Since you mentioned that the behavior is not reproducible 100% of the time, I’m also wondering what results you got the other times.

Maybe the other results are the incorrect ones, even tho they were more what I expected, or maybe both are expected and I’m missing something about how transactions interact. In other runs (and just reproduced locally to confirm), the second UPDATE operation to run doesn’t hang on the first transaction to commit. Both produce the output UPDATE 2, and proceed along. However, when the transactions are committed, one completes fine, and the other gets a restart error:

root@:26257> COMMIT TRANSACTION;
pq: restart transaction: retry txn "sql/executor.go:544 sql txn" id=17ad18e0 key=/Table/84/1/186870620817653761/0 rw=true pri=0.04268927 iso=SERIALIZABLE stat=PENDING epo=1 ts=1477153544.498321406,1 orig=1477153544.498321406,1 max=1477153517.935023336,0 wto=false rop=false

This made more sense to me, as it seemed odd that a transaction could cause another to hang indefinitely, but I guess this needs to be the case to support long-running transactions to be able to complete, is that right?

Indeed, there is no anomaly here. The non-determinism you’re seeing has to do with how transaction conflicts are handled in Cockroach; rather than last-in-wins, there is some randomness involved.

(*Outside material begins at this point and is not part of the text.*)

Within r2SCAN+rVV10, orthorhombic TiVO4 (Pmm2) is found to have an exfoliation energy of 25.9 meV/Å² and an exfoliation energy without the dispersion term of 7.4 meV/Å². rhombohedral Pt3Bi4 (R-3m) was studied in r2SCAN+D4, where its exfoliation energy equals 49.8 meV/Å² and its exfoliation energy without the dispersion term equals 19.1 meV/Å². Within r2SCAN+rVV10, monoclinic AgAlP2S6 (P21) is found to have an exfoliation energy of 16.3 meV/Å². As2Te3 (P-31c) was studied in r2SCAN+rVV10, where its exfoliation energy equals 17.1 meV/Å². trigonal Co4(TeO6)(TeO3) (P-3) was studied in r2SCAN+U+rVV10, where its exfoliation energy equals 20.4 meV/Å². Within r2SCAN+rVV10, rhombohedral Ta4S9 (R3m) is found to have an exfoliation energy of 14.3 meV/Å². Within r2SCAN+rVV10, orthorhombic PtSn2Se2 (Pca21) is found to have an exfoliation energy of 26.2 meV/Å² and an exfoliation energy without the dispersion term of 6.9 meV/Å². Within vdW-DF3-opt2, rhombohedral Nb4SiS8F3 (R3m) is found to have an exfoliation energy of 11.4 meV/Å². Within rev-vdW-DF2, monoclinic Ir9(NH3)2(AsS)9 (P21) is found to have an exfoliation energy of 17.8 meV/Å². Within r2SCAN+D4, trigonal ZrPo2 (P-3m1) is found to have an exfoliation energy of 16.6 meV/Å². In4SnBi2Te (P4mm) was studied in r2SCAN+rVV10, where its exfoliation energy equals 34.3 meV/Å² and its exfoliation energy without the dispersion term equals 18.6 meV/Å². rhombohedral CuHf4Ge4Se12 (R3m) was studied in r2SCAN+D4, where its exfoliation energy equals 22.2 meV/Å² and its exfoliation energy without the dispersion term equals 10.6 meV/Å². Within r2SCAN+rVV10, tetragonal Ta2Se (P4/nmm) is found to have an exfoliation energy of 34.3 meV/Å² and an exfoliation energy without the dispersion term of 8.4 meV/Å². Within r2SCAN+U+rVV10, monoclinic Cu(NO3)2 (P21/c) is found to have an exfoliation energy of 21.2 meV/Å² and an exfoliation energy without the dispersion term of 8.4 meV/Å². Zr3Te7 (Pmmn) was studied in r2SCAN+rVV10, where its exfoliation energy equals 25.4 meV/Å² and its exfoliation energy without the dispersion term equals 6.8 meV/Å². Hf4Te9 (R-3m) was studied in r2SCAN+rVV10, where its exfoliation energy equals 23.1 meV/Å² and its exfoliation energy without the dispersion term equals 7.3 meV/Å². 4Hb-TaSe2 was studied in r2SCAN+D4, where its exfoliation energy equals 19.1 meV/Å² and its exfoliation energy without the dispersion term equals 6.3 meV/Å². Sr2Mg12Mn4Rh9Pd8 (P-3m1) was studied in r2SCAN+rVV10, where its exfoliation energy equals 33.9 meV/Å² and its exfoliation energy without the dispersion term equals 24.7 meV/Å². tetragonal TlCu2VO5 (P4mm) was studied in r2SCAN+U+rVV10, where its exfoliation energy equals 22.0 meV/Å² and its exfoliation energy without the dispersion term equals 7.4 meV/Å². Within r2SCAN+D4, tetragonal ordered Ta3Se0.5S0.5 (P4mm) is found to have an exfoliation energy of 28.1 meV/Å² and an exfoliation energy without the dispersion term of 10.6 meV/Å². Within vdW-DF3-opt2, 3R-NbS2 is found to have an exfoliation energy of 26.2 meV/Å². Within r2SCAN+rVV10, In2Se3 (Cm) is found to have an exfoliation energy of 36.1 meV/Å² and an exfoliation energy without the dispersion term of 21.5 meV/Å². Within r2SCAN+D4, orthorhombic TiNbTe4 (Cmcm) is found to have an exfoliation energy of 31.7 meV/Å² and an exfoliation energy without the dispersion term of 12.1 meV/Å². triclinic HfZr3TiTcSe12 (P1) was studied in r2SCAN+rVV10, where its exfoliation energy equals 19.5 meV/Å². RuIr8(NH3)2(AsS)8(S2) (P21/c) was studied in rev-vdW-DF2, where its exfoliation energy equals 17.9 meV/Å². rhombohedral Tl3(SeO4)2 (R-3m) was studied in r2SCAN+rVV10, where its exfoliation energy equals 28.4 meV/Å² and its exfoliation energy without the dispersion term equals 12.8 meV/Å². trigonal GaSCl (P3c1) was studied in r2SCAN+D4, where its exfoliation energy equals 12.8 meV/Å². trigonal In2CrTe4 (P-3m1) was studied in r2SCAN+rVV10, where its exfoliation energy equals 16.2 meV/Å². Within r2SCAN+U+rVV10, monoclinic Mn3O2(TeO3)2 (C2/m) is found to have an exfoliation energy of 36.4 meV/Å² and an exfoliation energy without the dispersion term of 19.2 meV/Å². Within r2SCAN+rVV10, trigonal KSr2(CN2)2 (P3m1) is found to have an exfoliation energy of 36.7 meV/Å² and an exfoliation energy without the dispersion term of 32.3 meV/Å². Within r2SCAN+rVV10, SbSe2 (C2/m) is found to have an exfoliation energy of 17.8 meV/Å². NaOH·H2O (Pbca) was studied in DFT (r2SCAN), where its exfoliation energy equals 9.4 meV/Å².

Consider the case which behaves as you expect:
txn1: set black: OK
txn2: set white: OK
txn2: commit: OK
txn1: commit: restart transaction …

What happened here is that txn2 aborted txn1, and all is well (and expected). In the case which doesn’t behave as you expect, the following is observed:
txn1: set black: OK
txn2: set white: "hang"
txn1: commit: OK
txn2: "unhangs"
txn2: commit: OK

What really happened here is that when you sent set white in txn2, it ran into txn1’s intents, and started trying to abort them; because you are in a SQL shell, these attempts to abort block you, but under the covers, the system is still polling and attempting to abort txn1 (it’s just losing dice rolls and is subject to backoff, so it may take a long time to succeed, but it will eventually succeed). Once txn1 commits, the intents are gone, and the next attempt by txn2 to abort txn1 simply proceeds and writes its intents, and then commits.

Does that answer your question?

Hey there Tamir,

That does clear it up, thanks :slight_smile:

One more follow up question - if the write intents are written for each key/value entry, at what point would the second transaction be hitting the intents of the first? These operations are working on non-overlapping sets of rows, so it doesn’t seem that either should run into the intents of the other. My first guess was that it would be seeing the intents as it does a table scan to evaluate the WHERE clause, but I also tried adding an index on color, such that rows can be accessed without necessitating a full table scan, and it still recognizes the conflict and aborts. An explain shows that this is working as expected:

+-------+--------+----------------------------------------+
| Level |  Type  |              Description               |
+-------+--------+----------------------------------------+
|     0 | update |                                        |
|     1 | scan   | colors@color_idx /"white"-/"white\x00" |
+-------+--------+----------------------------------------+

Having the conflict be noticed and a transaction aborted is expected and awesome, I’m just curious about which write intents are actually being read in this case, where neither transaction should be writing to, or even reading from the data changed by the other.

Even in the presence of an index, it is not possible for the transactions
to entirely avoid overlap; remember that both transactions mutate the
index, too, and so intents are bound to be encountered on the index itself.

1 Like

In addition to write intents, we also keep track of when other transactions read keys and ranges of keys. In this example (with the index), the first transaction has to scan the range of keys that start with the prefix .../white. We would remember that this transaction tried to read this range at a certain timestamp. When the second transaction tries to add new keys inside that range, it detects the other transaction.

If we didn’t do this, we wouldn’t guarantee serializability: the anomaly you are looking at would be possible.

1 Like

Got it. Thanks for clearing that up!